Using the Rhino editor to define the voice command structure

Try using the microphone button on the right-hand side to run the context in the browser. The context will save, rebuild, and then start listening. After it displays “Listening for microphone input…”, say “tea, earl grey, hot”. You should see the following result:

Testing the context in the Console

You’ll notice that if you try saying something else, like “tell me a joke”, it won’t understand. This speech context is focused to handle the task at hand.

Click “Train”, select your platform, and then click “Train” to confirm.

Selecting the target platform for our model training

The model will complete training in about 5 seconds. You can download it via the “Models” tab. Extract the .rhn file from the Zip archive and move it to the replicator folder. Let’s rename it to replicator.rhn to match the code in the forthcoming gist.

Swapping Porcupine for Picovoice SDK

The Picovoice SDK for NodeJS includes Porcupine and Rhino as dependencies. It’s possible to use each engine individually, but the Picovoice SDK simplifies things by making a few assumptions about how to use them together.

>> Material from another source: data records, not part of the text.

Neither calculated nor measured, every value below is a machine-learned model's estimate of what the named method would find. Some random noise has been added.

For SiGe (F-43m) with Ga on the Si sublattice sitting right next to interstitial Zr, the neutral complex binding energy at the ML-HSE06 level of theory is about 1.92 eV.
The pairing energy (isolated neutral defects minus neutral pair, positive if bound) obtained with ML-HSE06 for Si with the Hf_Si substitutional defect sitting right next to Na occupying one Si site is 2.39 eV.
The ML-HSE06 pairwise binding energy for a defect pair in Si with one Ni atom in place of a host Si atom next to interstitial Hf (remark: all defects neutral) is about 2.6 eV.
Going by ML-HSE06, the sequential binding energy (energy with which the preformed neutral cluster holds one further neutral interstitial) for an interstitial Cr atom trapped by a cluster of four Be substituted next to a vacancy in silicon should be about 2.1 eV.
For the Zn interstitial trapped by a complex of one vacancy and three P on adjoining lattice sites in silicon (remark: all defects neutral), the ML-HSE06 interstitial-to-cluster binding energy is 5.1 eV.
Estimated defect binding energy (pair and separate parts all uncharged, positive means bound) for substitutional Zn on the Ge site with the vanadium interstitial as its nearest neighbour in germanium (ML-HSE06): 1.8 eV.
If you need the neutral-pair binding energy (positive when the pair is more stable than its separate neutral parts) for the nearest-neighbour pair of La occupying one Ge site and interstitial Pt in SiGe, ordered as zinc blende (the real alloy is random), ML-HSE06 gives 2.4 eV.
The value we adopt for the ML-HSE06 interstitial trapping energy of a vacancy with two As on neighbouring lattice sites in Si after capturing a single S interstitial (remark: all defects neutral) is 3.3 eV.
Entry for an extra Pt atom between lattice sites trapped by the As2V cluster in Ge: ML-HSE06 trap binding energy (last interstitial only, all species neutral, positive if trapped) = about 3.30 eV.
Question: For Mo occupying one Ge site immediately neighbouring one Li atom in place of a host Ge atom in Ge (Fd-3m), what is the neutral-pair binding energy (positive when the pair is more stable than its separate neutral parts) in ML-HSE06? Answer: 1.3 eV.
Note on Si with the Ti_i defect sitting right next to Mo on the Si sublattice: binding energy (cost of moving the two defects far apart, all species neutral) with ML-HSE06 is about 2.5 eV.
Entry for a pair of adjacent defects in germanium comprising Li at an interstitial site and substitutional In on the Ge site: ML-HSE06 defect binding energy (pair and separate parts all uncharged, positive means bound) = 0.9 eV.
Estimated binding energy (separated minus paired, all defects neutral) for the first-neighbour pair formed by Ni occupying one Si site and Sb substituting for Si in Si (Fd-3m) (ML-HSE06): about 1.6 eV.
For the Pd_i defect bound to a vacancy with four In on neighbouring lattice sites in Si (Fd-3m), ML-HSE06 gives the attachment energy (one extra neutral interstitial joining a neutral cluster, positive if bound) as about 1.7 eV.
ML-HSE06 incremental binding energy (separate cluster and interstitial minus the combined complex, all neutral) for Li at an interstitial site held at a vacancy with four Al on neighbouring lattice sites in Si: about 0.4 eV.
For reference, the ML-HSE06 pair binding energy (neutral charge states, negative if unbound) for Cr at a site normally held by Ge and Au occupying one Ge site in adjacent positions in the SiGe lattice is about 0.3 eV.
If ML-HSE06 is used for the Nb interstitial attached to the Be3V complex in silicon (remark: all defects neutral), the resulting interstitial trapping energy is 2.4 eV.
Surrogate-model predictions

formula & theory & remark & work of separation W$_{sep}$ [J m⁻²] \\
\hline
BaO$_{2}$(001) [I4/mmm]/RbLaO$_{2}$(10$\bar{1}$4) [R$\bar{3}$m] & ML-predicted r2SCAN+rVV10 & - & 0.92 \\
WC(11$\bar{2}$0) [P$\bar{6}$m2]/TaGe$_{2}$(10$\bar{1}$0) [P6$_{2}$22] & ML-predicted r2SCAN+rVV10 & - & 4.27 \\
Re(0001) on Mg-ended MgB2(0001) (aluminium diboride structure) & ML-predicted r2SCAN+rVV10 & this method has passed no lab check, and failed one on pairs that react & 3.24 \\
Ni$_{2}$B(211) [I4/mcm]/Ru(0001) [P6$_{3}$/mmc] & ML-predicted r2SCAN+rVV10 & - & 4.83 \\
Pnma NiSi(001) on R-3m NaInSe2(11-20) & ML-predicted r2SCAN+rVV10 & this method failed a lab check: work of separation & 1.17 \\
P-62m Pd2Si(0001) on P6/mmm TaB2(0001) & ML-predicted r2SCAN+rVV10 & - & 4.47 \\
VRh$_{3}$(100) [Pm$\bar{3}$m]/TiTe$_{2}$(0001) [P$\bar{3}$m1] & ML-predicted r2SCAN+rVV10 & - & 2.04 \\
Ru(10$\bar{1}$0) [P6$_{3}$/mmc]/Ca$_{3}$Ti$_{2}$O$_{7}$(100) [Cmc2$_{1}$] & ML-predicted r2SCAN+rVV10 & this method failed a lab check: work of separation & 1.46 \\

Surrogate-model predictions

## monoclinic hafnium(IV) oxide [P21/c, no. 14], calcium dopant on a hafnium site next to the chromium interstitial
estimated hybrid DFT (HSE06) results
pair binding energy (energy released on pairing) for Ca_Hf′′ + Cr_i••• ⇌ (Ca_Hf-Cr_i)•: 2.05 eV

Estimates only: a machine-learned model predicted what each named method would give, and no value below is a calculation or measurement. Some random noise has been added.

As for a complex of an Y substitutional and a Mo substitutional in diamond cubic Si (Fd-3m, cubic), the binding energy (positive if they attract) (between neutral defects) with ML-HSE06 comes out at about 2.8 eV.
For reference, the ML-r2SCAN+rVV10 film-substrate work of separation (including relaxation, with the impurity remaining on the surface where it is more stable) for the interface between Cu (111) and WSi2 (001) (molybdenum disilicide type) containing N at a dose of 6.1e14 cm^-2 (remark: this method has passed no lab check, and failed one on pairs that react) is about 2.9 J m-2.
System: the complex formed when the Hf interstitial joins the vacancy-centred Te4V cluster in diamond cubic elemental silicon; functional: ML-HSE06; trap binding energy (last interstitial only, all species neutral, positive if trapped): about 0.18 eV.
System: Bi on S's site next to interstitial Sc in 2H-MoS2 (P63/mmc); functional: ML-HSE06; binding energy (positive if they attract) (between neutral defects): 1.17 eV.
The ML-HSE06 binding energy E_b (neutral pair from neutral constituents, energy released on pairing) for a complex of a vacancy on the Ge sublattice and Sr substituting for Si in zinc-blende Si₀.₅Ge₀.₅ (F4̄3m, no. 216, ordered alloy structure) is about 2.8 eV.

Estimates for ideal, clean interfaces

surrogate r²SCAN+rVV10 run on ThIr5 (0001) on Sr2ZnN2 (001) (remark: this method failed a lab check: work of separation) finished: work of separation = 2.17 J/m²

Surrogate-model predictions

compound  method  remark  work of separation [J/m²]
Bi2Te2Se(0001)/CeO2(111) interface  ML-r2SCAN+rVV10  -  0.32
Mg(0001)/Ge(100) interface  ML-r2SCAN+rVV10  this method failed a lab check: work of separation  1.51
NdPt2(100)/Cs2S(100) interface  ML-r2SCAN+rVV10  this method failed a lab check: work of separation  0.94
NbAs(001)/NiSi(011) interface  ML-r2SCAN+rVV10  -  3.76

Estimated by a model fitted to DFT

{"compound": "monoclinic HfO2", "space_group": "P21/c", "system": "substitutional Li on the Hf sublattice paired with S on the O site", "method": "estimated HSE06", "pair binding energy at total charge -3 [eV]": 1.13}
{"compound": "diamond (carbon)", "system": "substitutional S paired with substitutional vanadium", "method": "surrogate hybrid DFT (HSE06)", "binding energy (S_C^• + vanadium_C^× ⇌ (S_C–vanadium_C)^•, positive if bound) [eV]": 2.38}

Machine-learning estimates, not calculations

Sn(100) coating on YVO₄(100) | surrogate r2SCAN+rVV10 (remark: this method failed a lab check: a work of adhesion's change between two substrates) | ideal work of separation 0.43 J m⁻²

Calculated results with some random noise added

approximate HSE06 run on monoclinic HfO2 [P21/c], N on O's site next to interstitial F (remark: N_O–F_i(+4) can rearrange into a lower defect; the host may rearrange around N_O–F_i(+4); N_O–F_i can rearrange into a lower defect; the host may rearrange around N_O(+6); N_O(+6) may not be converged; F_i(+1) can rearrange into a lower defect; F_i can rearrange into a lower defect) finished: pair binding energy for a Fermi level at the host's own trapped hole's level = 1.26 eV
approximate HSE06 run on α-quartz SiO2, S on O's site next to Zr on Si's site finished: neutral-state association energy = -0.13 eV
approximate HSE06 run on 4H-SiC [P63mc], P on the C site paired with interstitial C (remark: P_C–C_i(+3) has rearranged away from the named sites) finished: association energy for P_C(+1) + C_i(+2) → P_C–C_i(+3) = -0.85 eV
approximate HSE06 run on Si-I, nearest-neighbor pair of a vacancy on the Si site and Zn at a Si site finished: binding energy for Zn_Si(-2) + v_Si(0) → Zn_Si–v_Si(-2) = 1.36 eV
approximate HSE06 run on HfZrO4 [Pc], La substituting for Hf paired with the O vacancy, an ordered alloy finished: binding energy (positive if they attract) (Fermi level at mid-gap) = 1.2 eV
approximate HSE06 run on hexagonal GaN, nearest-neighbour configuration of F substituting for N and the Sc_Ga substitutional defect finished: defect-pair binding energy for F_N(0) + Sc_Ga(0) → F_N–Sc_Ga(0) = 0.34 eV
approximate HSE06 run on m-ZrO2, one Si atom in place of a host Zr atom next to Hf substituting for Zr finished: fixed-charge binding energy (q = 0) = 0.01 eV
About these data: all values are estimated by a machine-learned model of the named method and are neither calculated nor measured. Some random noise has been added.

We consider N at an interstitial site and Li substituting for Ge in adjacent positions in the Ge lattice, for which the ML-predicted HSE06 neutral-pair binding energy is 1.98 eV.
When an interstitial Au atom trapped by a vacancy with two Be on neighbouring lattice sites in Si is treated with ML-predicted HSE06, the interstitial trapping energy (energy before capture minus energy after, neutral charge states throughout) is about 4.5 eV.
ML-predicted r2SCAN | the Ta(110)/molybdenum disilicide-type WSi2(101) interface with B at a dose of 9.9e14 cm^-2 (remark: not checked against measurements) | separation energy per unit area (after relaxation, impurity kept on the side that minimizes the energy) | 4.45 J/m2
With ML-predicted HSE06, the pair dissociation energy (energy needed to split the neutral pair into isolated neutral defects) for one Cl atom in place of a host As atom as a nearest neighbour of an interstitial C atom in zinc-blende AlAs is 2.7 eV.
The work of adhesion (energy per area to part the interface into relaxed surfaces, leaving the impurity where the energy is lower) that ML-predicted r2SCAN assigns to the interface between CuPd(110) and rutile-type RuO2(100) containing 7.2 H atoms per square nanometre (remark: not checked against measurements) is 1.2 J/m².
Property: impurity-modified work of separation; system: Ag(001) on CdF2(111) (fluorite structure) with N at a coverage of 0.92 ML where the two meet (remark: not checked against measurements); ML-predicted r2SCAN value: about 0.1 J/m².
The entry for the B_Si substitutional defect placed at the Au2Ga-on-Si(001) interface (remark: an idealized interface) records the ML-predicted r2SCAN segregation energy (dopant energy at the best interface site minus that inside the semiconductor) as -0.9 eV.
Estimated incremental interstitial binding energy for Ge (Fd-3m) containing one F atom in an interstitial position attached to the vacancy-dopant cluster S2V (remark: all defects neutral) (ML-predicted HSE06): about 2.25 eV.
The ML-predicted r2SCAN+rVV10 number for the relaxed work of separation of Au(111) on Ti-ended Ti2SC(0001) (211 MAX structure) with 8.1 atoms of C per square nanometre between them (remark: this method has passed no lab check, and failed one on pairs that react) is about 1.28 J/m2.
Modelling BaSi6 on Si(001) with one N atom in place of a host Si atom at the interface (remark: an idealized interface) with ML-predicted r2SCAN, one finds that the segregation energy per dopant atom is -2.49 eV.
For one Li atom in an interstitial position at the SiGe(110) face beneath a layer of Tl (hcp) (remark: an idealized interface), the ML-predicted r2SCAN bulk-to-interface segregation energy is -0.6 eV.
Note that the ML-predicted HSE06 neutral-interstitial binding energy for Ru at an interstitial site bound to a cluster of four C substituted next to a vacancy in Ge is 2.8 eV.
In this work, the relaxed work of separation for the Ag(111)/Ca-ended orthorhombic perovskite-type CaTiO3(010) interface with 2.6e14 H atoms per square centimetre (remark: not checked against measurements) at the ML-predicted r2SCAN level is 0.5 J/m².
Our ML-predicted HSE06 estimate of the association energy (energy released on pairing, with all species neutral) for the 1NN complex of a single Pt interstitial with an extra Na atom between lattice sites in C (Fd-3m) is 5.0 eV.
For a complex of one vacancy and three Zn and one S on adjoining lattice sites in Ge (Fd-3m) (remark: all defects neutral), the ML-predicted HSE06 total binding energy is 4.8 eV.
The ML-predicted HSE06 number for the neutral-pair binding energy (positive when the pair is more stable than its separate neutral parts) of a defect pair in zinc-blende InP with one Y atom in place of a host In atom next to one O atom in place of a host P atom is 1.36 eV.
The complex binding energy (sum of the two neutral formation energies minus that of the neutral pair) that ML-predicted HSE06 assigns to Ti on the Ga sublattice adjacent to one S atom in an interstitial position in InGaAs2 (P-4m2) is 1.3 eV.

Estimates for ideal, clean interfaces

According to ML-r2SCAN+rVV10, Sr (111)/Nb₂O₅ (111) (remark: this method failed a lab check: a work of adhesion's change between two substrates) has a work of separation of 1.86 J/m². At the ML-r2SCAN+rVV10 level, orthorhombic LaYO₃ (001) on an orthorhombic LaScO₃ (001) substrate shows a work of separation of 2.78 J/m². According to ML-r2SCAN+rVV10, Pnma Ru2Si(001) on I4/mcm Co2B(101) has a work of separation of 4.12 J/m². At the ML-r2SCAN+rVV10 level, orthorhombic Zr₃AlN (001) on a cubic MgO (100) substrate (remark: this method failed a lab check: work of separation) shows a work of separation of 0.82 J/m². At the ML-r2SCAN+rVV10 level, Cmcm HfGe2(010) on Fm-3m Ag(110) shows a work of separation of 2.02 J/m². At the ML-r2SCAN+rVV10 level, W (110)/MgTiO₃ (101̄4) (remark: this method failed a lab check: a work of adhesion's change between two substrates) shows a work of separation of 1.56 J/m². At the ML-r2SCAN+rVV10 level, cubic TbZn (110) on a cubic Ti₂C (110) substrate shows a work of separation of 3.31 J/m². At the ML-r2SCAN+rVV10 level, cubic LuPd (111) on an orthorhombic FeB (110) substrate shows a work of separation of 3.2 J/m².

Estimated by a model fitted to DFT

When the cubic NbRh3(100)/hexagonal Co(0001) interface is calculated with ML-predicted r2SCAN+rVV10, the separation work is 4.85 J/m^2.
When Co(0001) on TaN-ended Ta2N(11−21) (ε-Fe2N structure) is calculated with ML-predicted r2SCAN+rVV10 (remark: this method has passed no lab check, and failed one on pairs that react), the ideal work of separation (W_sep) is 4.34 J/m^2.
We ran ML-predicted r2SCAN+rVV10 on the rhombohedral Ni3S2(10-11)/orthorhombic PtSi(100) interface and found that its separation work is 1.63 J/m^2.
When the cubic PtP2(110)/tetragonal AlGaAs2(100) [zincblende (110)] interface is calculated with ML-predicted r2SCAN+rVV10, the separation work is 1.94 J/m^2.
We ran ML-predicted r2SCAN+rVV10 on P-3m1 SrZn2P2(0001) on P63/mmc MoS2(0001) and found that its separation work is 0.37 J/m^2.
We ran ML-predicted r2SCAN+rVV10 on P63/mmc Ti(10-10) on I41/amd SrCu2O2(100) (remark: this method failed a lab check: work of separation) and found that its separation work is 3.09 J/m^2.
We ran ML-predicted r2SCAN+rVV10 on Pmmn Cu3Al(100) on R-3m PtCoO2(01-12) and found that its separation work is 2.44 J/m^2.
When Ir(001) on Ta2B(101) (CuAl2 structure) is calculated with ML-predicted r2SCAN+rVV10 (remark: this method has passed no lab check, and failed one on pairs that react), the ideal work of separation (W_sep) is 6.16 J/m^2.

Estimated by a model fitted to DFT

We ran ML-estimated r2SCAN+rVV10 on the Pb (111)/In2O3 (11−20) (corundum structure) interface (remark: this method failed a lab check: a work of adhesion's change between two substrates) and found that its interfacial work of separation is 0.78 J/m^2.
When Pt(111) on BaO(110) (rock salt structure) is calculated with ML-estimated r2SCAN+rVV10 (remark: this method failed a lab check: a work of adhesion's change between two substrates), the interfacial work of separation is 1.47 J/m^2.
When P-31c Ti3O(0001) on P6/mmm MgB2(10-10) is calculated with ML-estimated r2SCAN+rVV10, the interfacial work of separation is 5.97 J/m^2.
We ran ML-estimated r2SCAN+rVV10 on cubic LaSb (100) deposited on tetragonal Ba3SiO5 (001) (remark: this method failed a lab check: work of separation) and found that its interfacial work of separation is 0.73 J/m^2.
We ran ML-estimated r2SCAN+rVV10 on Pt(111) on ZnF2(100) (rutile structure) (remark: this method has passed no lab check, and failed one on pairs that react) and found that its interfacial work of separation is 0.5 J/m^2.
We ran ML-estimated r2SCAN+rVV10 on cubic Sr3SnO (100) deposited on cubic TbHg (110) and found that its interfacial work of separation is 1.45 J/m^2.
When hexagonal MgB2 (10-11) deposited on tetragonal TaAs (103) is calculated with ML-estimated r2SCAN+rVV10, the interfacial work of separation is 1.86 J/m^2.
When D022 NbGa3 (001) deposited on cubic InAs (100) is calculated with ML-estimated r2SCAN+rVV10 (remark: this method failed a lab check: work of separation), the interfacial work of separation is 2.13 J/m^2.
When cubic Ir (100) deposited on orthorhombic Ba3P4 (110) is calculated with ML-estimated r2SCAN+rVV10 (remark: this method failed a lab check: work of separation), the interfacial work of separation is 2.92 J/m^2.
When tetragonal CuAu (110) deposited on rhombohedral KSmS2 (0001) is calculated with ML-estimated r2SCAN+rVV10 (remark: this method failed a lab check: work of separation), the interfacial work of separation is 0.35 J/m^2.
We ran ML-estimated r2SCAN+rVV10 on cubic Nb3Ge (111) deposited on wurtzite CuI (10-10) (remark: this method failed a lab check: work of separation) and found that its interfacial work of separation is 2.03 J/m^2.
We ran ML-estimated r2SCAN+rVV10 on trigonal IrGe4 (10-10) deposited on MAX-phase Ti2AlN (0001) and found that its interfacial work of separation is 3.99 J/m^2.
When kagome CoSn (20-21) deposited on hexagonal ScB2 (0001) is calculated with ML-estimated r2SCAN+rVV10, the interfacial work of separation is 3.55 J/m^2.
When β′-NbRu (110) deposited on tetragonal ZnSiAs2 (110) is calculated with ML-estimated r2SCAN+rVV10 (remark: this method failed a lab check: work of separation), the interfacial work of separation is 2.83 J/m^2.
We ran ML-estimated r2SCAN+rVV10 on orthorhombic V2B3 (010) deposited on tetragonal PtS (110) (remark: this method failed a lab check: work of separation) and found that its interfacial work of separation is 3.65 J/m^2.
When cubic LaZn (100) deposited on orthorhombic CsO (011) is calculated with ML-estimated r2SCAN+rVV10 (remark: this method failed a lab check: work of separation), the interfacial work of separation is 0.3 J/m^2.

Approximate values: calculated results with some random noise added.

In approximate r²SCAN, the energy difference ΔE (As site in the bulk-like region of In₀.₅Al₀.₅As minus main interfacial site) associated with a substitutional S impurity (As or P site) at the In₀.₅Al₀.₅As/InP(001) interface (1.43×10¹⁴ atoms/cm²) is about 0.06 eV.
Turning to a MoTeS/WSe₂ heterobilayer, the approximate r²SCAN+rVV10 with HSE06 band edges band offset CBM(MoTeS) − CBM(WSe₂) amounts to -1.0 eV.
In approximate r²SCAN, the energy of vacancy formation associated with Ru migration by the vacancy mechanism in W (Im-3m, bcc, on W's site, paired with a vacancy of W) is 3.8 eV.
Going by approximate HSE06, the complex binding energy (energy released on pairing) for neutral defects for a defect pair of boron-site aluminum and boron-site beryllium in h-boron nitride should be 1.3 eV.
We report the approximate HSE06 3D migration barrier for Nᵢ migration in ZnS (zinc sulfide) (F4̄3m, #216, zinc-blende, q = +1, unpaired electrons: 2) (remark: If the spin changes on the way, to 0 unpaired electrons, the barrier in r2SCAN could be as low as 1.32 eV; If the spin changes on the way, to 0 unpaired electrons, the barrier in HSE06 could be as low as 1.35 eV; In r2SCAN, in the smaller cell, this record's own spin lies at only 1.59 eV at the highest saddle of the path with 0 unpaired electrons) as 2.2 eV.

Swap out the Porcupine dependency for Picovoice:

npm remove @picovoice/porcupine-node
npm install @picovoice/picovoice-node

Update index.js with this updated gist that uses the Picovoice SDK:

Using the Picovoice SDK for NodeJS to handle both “Computer” and beverage choice

Make sure to replace ${ACCESS_KEY} with your AccessKey, which can be obtained using Picovoice Console as mentioned in Part 1.

Running the demo

Let’s try running the upgraded demo:

$ node index
Listening for 'COMPUTER'...
Press ctrl+c to exit.
Detected 'COMPUTER'
What beverage would you like?
context:
expressions:
makeTea:
- tea $flavor:flavor $temperature:temp
slots:
flavor:
- orange pekoe
- green
- jasmine
- black
- earl grey
temperature:
- cold
- cool
- warm
- toasty
- hot
macros: {}
Inference:
{
isUnderstood: true,
intent: 'makeTea',
slots: { flavor: 'earl grey', temp: 'hot' }
}

Thus, we have our basic replicator voice interface. The application will automatically switch back to listening for “Computer”, so you can try out different combinations if hot earl grey isn’t your favorite.

Inference:
{
isUnderstood: true,
intent: 'makeTea',
slots: { flavor: 'green', temp: 'toasty' }
}

Understanding the Code

The Picovoice SDK offers more abstraction on top of the underlying Porcupine and Rhino engines.

We provide the Picovoice constructor with callback functions for wake word and inference events:

const porcupineCallback = keyword => {
console.log(`Detected 'COMPUTER'`);
console.log(`What beverage would you like?`);
console.log(picovoice.contextInfo)
}
const rhinoCallback = inference => {
console.log("Inference:")
console.log(inference)
console.log()
console.log()
console.log(`Listening for 'COMPUTER'...`);
}
const picovoice = new Picovoice(
"${ACCESS_KEY}",
BuiltinKeyword.COMPUTER,
porcupineCallback,
contextPath,
rhinoCallback
);

We’re also printing out the “contextInfo”, which is the source YAML we used to create the context, as a cheat sheet for which commands it understands.

From here, you can boldly go and create your own Voice UI and run it with the Picovoice SDK for NodeJS.

--

--